All six posts of this 6-part series are now available:
Part 1: Building Open, Multi-Engine Lakehouse with S3 and Python
Part 2: How Iceberg stores table data and metadata
Part 3: Picking Snowflake Open Catalog as a managed Iceberg catalog
Part 4: How to create S3 buckets to store your lakehouse
Part 5: How to set up a managed Iceberg catalog using Snowflake Open Catalog
Part 6: How to write Iceberg tables using PyArrow and analyze them using Polars
We aim to use Python (and Python libraries like PyIceberg, PyArrow, and Polars) as the main query engine for our lakehouse but allowing other engines like Spark and DuckDB too. A central component of an Iceberg lakehouse is an Iceberg catalog, which coordinates the various engines that will work on our data. For our Iceberg catalog, we prefer using managed services over self-managed servers.
In our previous post, we reviewed the available Iceberg catalogs and decided to try Snowflake's Open Catalog. In this post, we walk you through setting it up.
Here is what we will do:
Create a new Snowflake Open Catalog account
Create a managed Iceberg catalog
Set up Python application access to the Iceberg catalog
Manage permissions in the Iceberg catalog
Create a new account in Snowflake’s Open Catalog service
First, create a new account with the Snowflake Open Catalog managed service by following this guide. The UI of Open Catalog looks suspiciously similar to a regular Snowflake UI, except that you don't see any of the data warehouse functionality.
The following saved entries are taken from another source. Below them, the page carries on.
Computed values

We ran PET-OMAD-S (machine-learned potential) on monoclinic PbCd3Te4 (#8) and found that its formation energy is -0.29 eV per atom.
We ran PBEsol on tetragonal Sc4AuGa3 (#123) and found that its density of states within about 0.2 eV of the Fermi level is 0.714 states/eV per atom, its shear modulus (Hill average) is 32.58 GPa, its Young's modulus (Hill average) is 87.42 GPa, its elastic constant C11 is 155.3 GPa, its elastic constant C12 is 29.83 GPa and its elastic constant C13 is 88.13 GPa.
When BaSnSeO6 (P312) is calculated with SevenNet-0+D3(BJ) (machine-learned potential), the bulk modulus is 91 GPa.
We ran PBEsol on CuGaSTe (I212121) and found that its shear modulus (Hill average) is 29.82 GPa, its Young's modulus (Hill average) is 78.10 GPa, its Poisson's ratio (Hill average) is 0.309, its longitudinal speed of sound in a polycrystal is 4.449 km/s and its transverse speed of sound in a polycrystal is 2.337 km/s.
When monoclinic Pd3Sn4 (#12) is calculated with PBEsol, the elastic Debye temperature is 246.1 K.
When monoclinic CsVS2 (#15) (-3% uniaxial strain along [010]) is calculated with PBEsol, the longest distance from S to its first shell of neighbours is 2.223 Å and the mean transverse strain is 0.767 %.
When orthorhombic VAg2 (#63) is calculated with HSE06 (remark: not the ground state; doubtful: the cell isn't fully relaxed; without LO-TO splitting), the highest zone-center phonon frequency is 199 cm⁻¹.
We ran r²SCAN on triclinic SnPbAuCl7 (#1) and found that its formation energy is -0.96 eV per atom.
When rhombohedral La6MoSe12 (#148) is calculated with PBEsol, the elastic constant C44 is 19.70 GPa, the Poisson's ratio (Hill average) is 0.320, the longitudinal speed of sound in a polycrystal is 3.562 km/s, the transverse speed of sound in a polycrystal is 1.832 km/s and the elastic Debye temperature is 200.1 K.
We ran PBEsol+DMFT on ilmenite-type ZnTiO3 and found that its largest lasting moment of a d shell in the paramagnet is 0.037 μB and its largest instantaneous moment of a d shell is 1.173 μB.
We ran PBEsol on Ca2AuO2Br (R-3m) and found that its elastic constant C33 is 112.2 GPa, its elastic constant C44 is 16.87 GPa, its Poisson's ratio (Hill average) is 0.338, its longitudinal speed of sound in a polycrystal is 4.094 km/s, its transverse speed of sound in a polycrystal is 2.024 km/s and its elastic Debye temperature is 251.5 K.
We ran r2SCAN+rVV10 on Sn2GeS2Se4 (P3m1) and found that its calculated smallest direct gap is 0.655 eV.
We ran MACE-MPA-0 (machine-learned potential) on cubic TaNbMoNi (#216) and found that its formation energy is -0.08 eV per atom.
When trigonal KNaZn2Sb2 (#164) is calculated with BLYP (remark: doubtful: it includes the strain energy of another functional's geometry), the formation energy is -0.45 eV per atom.
When ZnCdAlGa3O8 (P-1) is calculated with r2SCAN+D3(BJ), the mean electron effective mass is 0.26 electron masses.
We ran r²SCAN on monoclinic CaO2 (#15) (+1% uniaxial strain along [010]) and found that its calculated band gap is 3.71 eV.
We ran LDA on monoclinic CuIrS2 (#11) and found that its volume is 17.5 Å³ per atom.
We ran r²SCAN on orthorhombic TiNbRu3Ga (#38) (+3% uniaxial strain along [001], other dimensions held) and found that its mean distance to the nearest neighbour is 2.657 Å, its shortest distance from Nb to its first shell of neighbours is 2.662 Å and its longest distance from Nb to its first shell of neighbours is 3.195 Å.
We ran r²SCAN on Sr2BeAs2 (Cmc21) and found that its density of states within about 0.4 eV of the Fermi level is 0.057 states/eV per atom.
When hexagonal TiNbSiC (#187) is calculated with r²SCAN, the density of states within about 0.2 eV of the Fermi level is 0.524 states/eV per atom.
When tetragonal ordered Ta0.5Nb2.5Co (#139) is calculated with HSE06, the density of states within about 0.2 eV of the Fermi level is 0.771 states/eV per atom.
We ran r²SCAN on cubic ZnTiF6 (#225) (-3% biaxial strain in the (001) plane) (remark: without LO-TO splitting) and found that its highest zone-center phonon frequency is 743 cm⁻¹.
When full-Heusler Co2MnGa (+1.6% uniaxial strain along [110], other dimensions held) is calculated with HSE06 (remark: doubtful), the energy relative to the unstrained cell is 2.300 meV/atom and the uniaxial stress, positive in tension is 3.545 GPa.
We ran rVV10 on hexagonal BN (#187) (-3% uniaxial strain along [1-100]) and found that its calculated band gap is 4.30 eV. In experiments on unstrained BN (P-6m2), the optical gap is 6.04 eV (deep-UV cryogenic micro-photoluminescence of the exciton).
When trigonal Ca2Cu3 (#164) is calculated with WC, the density of states within about 0.2 eV of the Fermi level is 0.539 states/eV per atom.
We ran HLE17 on LiCa2NTe (P4/mmm) and found that its hole mass (harmonic mean over directions) is 0.516 m_e.
We ran PET-MAD-S 1.6 (machine-learned potential) on orthorhombic CdHg4STe4 (#44) and found that its bulk modulus is 41 GPa.
When tetragonal Zr3V3C5N (#123) (on the lattice of Ti3V3C5N) is calculated with HSE12, the calculated band gap is 0.00 eV.
When orthorhombic HfTiPd2W2 (#44) (+2.25% uniaxial strain along [010]) is calculated with HSE12s, the density of states within about 0.2 eV of the Fermi level is 0.633 states/eV per atom, the energy relative to the unstrained cell is 7.144 meV/atom and the uniaxial stress, positive in tension is 5.569 GPa.
When orthorhombic AgPd2Pt5 (#38) is calculated with PBEsol, the density of states within about 0.4 eV of the Fermi level is 1.365 states/eV per atom, the shear modulus (Hill average) is 62.58 GPa, the Young's modulus (Hill average) is 172.7 GPa, the highest zone-centre vibration of the computed cell is 220.3 cm⁻¹, the energy of mixing from Ag3Pt5 and Pd3Pt5 in the Amm2 structure is -6.710 meV/atom and the Poisson's ratio (Hill average) is 0.380.
When orthorhombic Ta2ZnAl (#38) (+1% biaxial strain in the (001) plane) is calculated with HSE06, the calculated band gap is 0.00 eV.
We ran HSE06 on trigonal Ba2CaSrNb2O9 (#164) and found that its volume is 15.2 Å³ per atom.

Computed values

When trigonal HgPbSSe [P3m1] is calculated with AM05, the hole effective mass m_h* harmonically averaged over directions is 0.731 m_0.
We ran r2SCAN meta-GGA on orthorhombic ordered W₀.₅Mo₀.₅O₃ [Amm2] (under 6 GPa pressure) (remark: doubtful) and found that its hole effective mass m_h* harmonically averaged over directions is 1.558 m_0.
We ran DFT (PBE) on rhombohedral strontium nitride fluoride [R3̄m] (remark: doubtful) and found that its hole effective mass m_h* harmonically averaged over directions is 2.842 m_0.
When O3-type NaCrS2 [R-3m] is calculated with DFT (PBEsol), the hole effective mass m_h* harmonically averaged over directions is 2.048 m_0 and the largest local magnetic moment (spin contribution) is 2.890 μ_B. Measurements on it find an ordered moment of 2.48 μB (for Cr, powder neutron diffraction).
We ran DFT-LDA on ZnSn3O4 [P4mm] (at 0.5 GPa) and found that its hole effective mass m_h* harmonically averaged over directions is 0.908 m_0.
When Ba2BiTaO6 [R-3] (-3% biaxial strain in the (0001) plane) is calculated with DFT (PBE), the hole effective mass m_h* harmonically averaged over directions is 0.399 m_0 and the average in-plane stress (σ_xx + σ_yy)/2 (tensile > 0) is -6.195 GPa.
When a free-standing 2D crystal of ordered GaTe₀.₂₅Se₀.₅S₀.₂₅ is calculated with r2SCAN meta-GGA, the hole effective mass m_h* harmonically averaged over directions is 0.227 m_0.
When ScB3N4 [Cm] is calculated with r2SCAN meta-GGA (remark: doubtful), the hole effective mass m_h* harmonically averaged over directions is 1.624 m_0.
We ran DFT-LDA on GaAlPAs [P3m1] and found that its hole effective mass m_h* harmonically averaged over directions is 0.207 m_0.
When trigonal ordered Ge₀.₂₅Si₀.₇₅C [P3m1] (under uniaxial strain of +1.5% in the [0001] direction) is calculated with DFT (PBEsol), the hole effective mass m_h* harmonically averaged over directions is 0.567 m_0, the energy difference ΔE with respect to the unstrained lattice is 3.657 meV/atom and the uniaxial stress σ (positive in tension) is 7.441 GPa.
When rhombohedral GaScAl₂O₆ [R3] (under biaxial strain of -1.5% in the (0001) plane) is calculated with AM05, the hole effective mass m_h* harmonically averaged over directions is 1.605 m_0.
We ran DFT-LDA on monoclinic Sc₂YAlN₄ [Cm] and found that its hole effective mass m_h* harmonically averaged over directions is 0.471 m_0.
When monoclinic Sn₂OF₂ [C2/m] ([001] axis strained by -2.25%, remaining dimensions unchanged) is calculated with rev-vdW-DF2 (remark: doubtful: the k-points may have missed a band edge, or a crossing of bands), the hole effective mass m_h* harmonically averaged over directions is 0.953 m_0.
When tetragonal Mg₂ZrSnO₆ [P4/mmm] is calculated with DFT (PBEsol) (remark: doubtful), the hole effective mass m_h* harmonically averaged over directions is 1.444 m_0.
When tetragonal tungsten trioxide [P4/nmm] (sheared by +3% between the [001] and [110] axes) is calculated with GLLB-SC (remark: doubtful), the hole effective mass m_h* harmonically averaged over directions is 1.723 m_0.
When trigonal ordered In₀.₂₅Ga₀.₅Al₀.₂₅Se [P3m1] is calculated with PBE+D4, the hole effective mass m_h* harmonically averaged over directions is 0.276 m_0.
We ran DFT (PBEsol) on a sheet of Mo2SSe3 and found that its hole effective mass m_h* harmonically averaged over directions is 0.638 m_0.
We ran DFT-LDA on tetragonal Hf₂ZrGeS₈ [P4̄2m] (under 5 GPa pressure) (remark: doubtful) and found that its hole effective mass m_h* harmonically averaged over directions is 0.893 m_0.
We ran DFT (PBE) on rhombohedral ordered ZnGa₁.₅Al₀.₅O₄ [R3̄m] (under biaxial strain of +1.5% in the (0001) plane) (remark: doubtful) and found that its hole effective mass m_h* harmonically averaged over directions is 1.430 m_0.
When 15R-silicon carbide [R3m] ([0001] axis strained by +1%, remaining dimensions unchanged) is calculated with GFN1-xTB (tight binding), the hole effective mass m_h* harmonically averaged over directions is 0.994 m_0, the energy difference ΔE with respect to the unstrained lattice is 1.583 meV/atom and the uniaxial stress σ (positive in tension) is 4.435 GPa. Experiment gives SiC (6H, P63mc) a hole mass of 1 m_e (p-type, Hall measurements).
When orthorhombic InAl₂N₃ [Cmc2₁] (under uniaxial strain of +1.5% in the [001] direction) is calculated with r2SCAN meta-GGA (remark: doubtful), the hole effective mass m_h* harmonically averaged over directions is 0.746 m_0.
When wurtzite cadmium telluride is calculated with PBE+SOC, the hole effective mass m_h* harmonically averaged over directions is 0.111 m_0. Experiment gives CdTe (zincblende, F-43m) a hole mass of 0.75 m_e (300 K).
When orthorhombic Ca₂OF₂ [Cmmm] (under 4.5 GPa pressure) is calculated with PBE+D3 (remark: doubtful), the hole effective mass m_h* harmonically averaged over directions is 2.578 m_0.
When LiCAF (LiCAF) (under biaxial strain of +1% in the (0001) plane) is calculated with DFT (PBE) (remark: doubtful), the hole effective mass m_h* harmonically averaged over directions is 8.117 m_0.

You should place the Open Catalog account in the cloud and the region where your Iceberg tables will reside. This post of our series discusses creating S3 buckets for the lakehouse table.
Note the locator URL of your account. In our case, it looks like https://<xyz>.eu-central-1.snowflakecomputing.com
After this year's "Security Incident", Snowflake is serious about security, so they will first recommend enrolling your users into Multi-Factor Authentication (MFA) and setting up network policies to restrict access to the catalog. Network policies are based on IP ranges, just like how you secure your VPCs on Amazon. We will let you decide when you want to add these network access policies - now or after you go through the rest of this tutorial.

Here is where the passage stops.